For the disk you can see that there are four components in the RAID1 set where each half of the mirrored set is split into two components and there is no witness involved. The reason for the RAID0 split is in this case because the virtual machine was too large to fit onto a single disk group of a single server and therefor will be placed on multiple servers. But this behavior can also be seen when you use a policy with a stripe width of 2. But when you do the math with four components there could be a scenario where two of them would survive and therefor would be exactly 50%, which is not more than 50%.
This is however where the voting mechanism is used. When you look at the VMDK-object, in the screenshot below again taken from RVC, then you can see that the components do not all have 1 vote but one of them has 2 votes.
We can now do the math to decide when a majority of more than 50% remains. Remember that the policy is still for 1 host failure to tolerate. This placement can only be done on four servers. When trying to place this virtual machine in a three node cluster the CLOM-service would decide that placement is not possible and would not create the virtual machine disk object.

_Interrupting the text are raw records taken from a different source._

Calculations on SnCo4Zr [F-43m] with r²SCAN yield a magnetization M of 1.0 Bohr magnetons per atom.
With r²SCAN, we obtain for V13Sc6C18 [R-3] a calculated electronic band gap of 0.0 eV.
Calculations on ZrSc3N4 [I4/mmm] with r²SCAN yield a volume per atom of 12 Å^3/atom.
With r²SCAN, we obtain for YFe11Ga [P4/nmm] a density of 7.28 g/cm^3, an energy relative to competing phases of 45 meV/atom, a cohesive energy (E_coh) of 4.56 eV atom⁻¹ and a total density of states (TDOS) at E_F of 0.73 per eV per atom.
Calculations on NaCl-type ThC with r²SCAN yield a density of 10.51 g/cm^3, an energy relative to competing phases of -2 meV/atom, a cohesive energy (E_coh) of 7.19 eV atom⁻¹ and a total density of states (TDOS) at E_F of 0.40 per eV per atom. Experimentally, it has a density of 10.62 g/cm³ (B1) and a cohesive energy of 7.35 eV per atom (cubic, atomization energy from thermochemical data at 298 K).
Calculations on ordered Rb0.5K0.5CuSe [P-3m1] with the study of doping limits (r2SCAN, against HSE06's band edges) yield a p-type pinning level E_pin − E_VBM of -1.12 eV and an n-type Fermi-level limit below E_C of 0.84 eV.
Calculations on Ag4AuRu3S8O32 [P-1] with r²SCAN yield a volume per atom of 13 Å^3/atom.
Calculations on the (0001) surface of Sb7Te [P3m1] with r2SCAN+rVV10 yield a specific surface energy of 0.3 J m-2.
With r²SCAN, we obtain for alpha-Bi2O3 [P21/c] a magnetization M of 0.0 Bohr magnetons per atom.
With HSE, we obtain for AgScS2 [P3m1] a calculated lowest direct bandgap of 3.09 eV and a calculated E_gap with SO coupling of 2.54 eV.
Calculations on Sn11Ge12TeO48 [Cmmm] with B3LYP yield a calculated electronic band gap of 1.9 eV.
With r2SCAN+U, we obtain for CaVO(PO4) [C2/c] a volume per atom of 11 Å^3/atom.
With HSE06+D3, we obtain for BAs [R3m] a calculated electronic band gap of 1.8 eV. Measurements on BAs (zincblende, F-43m) find a band gap of 1.82 eV.
Calculations on Nb2O5 [I4/m] with r²SCAN yield a volume per atom of 16 Å^3/atom. As measured, Nb2O5 (C2/c) has a volume of 11.91 Å³/atom (diffraction).
With HSE, we obtain for AlLa3O6 [Pnma] a magnetization M of 0.0 Bohr magnetons per atom.
Calculations on the (10-13) surface of Mo2Tc2C3 [P-6m2] with r²SCAN yield a specific surface energy of 3.4 J m-2.
With DD-r2SCANH with spin-orbit coupling, we obtain for SbAsSeS2 [P21] a DD-r2SCANH minimum direct gap minus fundamental gap of 0.14 eV.
Calculations on NaCa3SbO6 [R-3c] with r²SCAN yield a magnetization M of 0.0 Bohr magnetons per atom.
Calculations on AuWTa2(211) [P42/mmc] with r²SCAN (remark: on (211), O next to Ta, H to Au and Ta) yield a ΔE‡_diss(H2O*, r²SCAN) of 0.32 eV, a r2SCAN energy of H2O fragments coadsorbed on neighboring sites of -2.19 eV and a DFT-r2SCAN transition-state energy for bond cleavage in H2O of -0.93 eV.
Calculations on V2Be2O7 [P-1] with r2SCAN+rVV10 yield a modulus of elasticity in shear of 57 GPa and an E-modulus of 145 GPa.
With r²SCAN, we obtain for Ag32TlLi7F40(010) [P1] (remark: may be polar) a specific surface energy of 0.5 J m-2.
With r²SCAN, we obtain for a neutral v_Pd center in In2PtPd [Fm-3m] (Pd-rich limit) a formation energy of 0.3 eV.
Calculations on GdLiSi2N4 [Pc] with r²SCAN (remark: the magnetic order is undecided) yield a magnetization M of 0.0 Bohr magnetons per atom.
With r2SCAN+U, we obtain for NiMgO2 [Pm] an E_f of -1.9 eV atom⁻¹.
Calculations on Mo2MnMgO8(11-2) [C2/m] with r2SCAN+U yield a specific surface energy of 0.5 J m-2.
Calculations on GaBa3N3 [P63/m] with r²SCAN yield a high-frequency dielectric constant ε_∞ (r2SCAN) of 6.81.
With r²SCAN, we obtain for the (211) surface of Mg3Pt17Ga4 [Pmmm] a specific surface energy of 1.8 J m-2.
With r²SCAN, we obtain for RhHfAs [P63mc] a density of 11.01 g/cm^3, a cohesive energy (E_coh) of 5.88 eV atom⁻¹ and a total density of states (TDOS) at E_F of 0.009 per eV per atom.
Calculations on Co4FeMn3As2(001) [I4/mmm] with r²SCAN yield a vacuum work function of 3.9 eV.
With r2SCAN+rVV10, we obtain for Y3Sr2O3N2 [I4/mmm] a magnetization M of 0.0 Bohr magnetons per atom.
With HSE, we obtain for ordered PtSb0.5P1.5 [P21] a calculated lowest direct bandgap of 1.40 eV and a calculated E_gap with SO coupling of 0.65 eV.
Calculations on Nb10Si6P [P-31m] (without spin polarization) with r²SCAN yield a density of 6.94 g/cm^3, a cohesive energy (E_coh) of 6.38 eV atom⁻¹ and a total density of states (TDOS) at E_F of 0.539 per eV per atom.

There is a total of five votes to be used.
sa-esxi-02 with 2 votes
sa-esxi-01 with 1 vote
sa-esxi-04 with 1 vote
sa-esxi-03 with 1 vote
So there are four hosts than can fail (one at ta time) leading to four possible scenario's:
1) Host sa-esxi-02 fails and therefor the remaining hosts will form a majority:
sa-esxi-01 (1 vote) + sa-esxi-04 (1 vote) + sa-esxi-03 (1 vote) = 3/5 is >50%
2) Host sa-esxi-01 fails and therefor the remaining hosts will form a majority:
sa-esxi-02 (2 votes) + sa-esxi-04 (1 vote) + sa-esxi-03 (1 vote) = 4/5 is >50%
3) Host sa-esxi-04 fails and therefor the remaining hosts will form a majority:
sa-esxi-02 (2 votes) + sa-esxi-01 (1 vote) + sa-esxi-03 (1 vote) = 4/5 is >50%
4) Host sa-esxi-03 fails and therefor the remaining hosts will form a majority:
sa-esxi-02 (2 votes) + sa-esxi-01 (1 vote) + sa-esxi-04 (1 vote) = 4/5 is >50%
Also in this specific placement scenario if hosts sa-esxi-03 and sa-esxi-04 fail the two remaining hosts would be able to provide access to the disk object:
5) Host sa-esxi-03 fails and therefor the remaining hosts will form a majority, but only because they form a combination of one part of the mirrored set:
sa-esxi-02 (2 votes) + sa-esxi-01 (1 vote) = 3/5 is >50%
So as you can see there is a secondary mechanism to provide a tiebreaker mechanism and you can now investigate for yourself how components are placed on your servers and how vSAN can decide if 50% remains available when a host fails.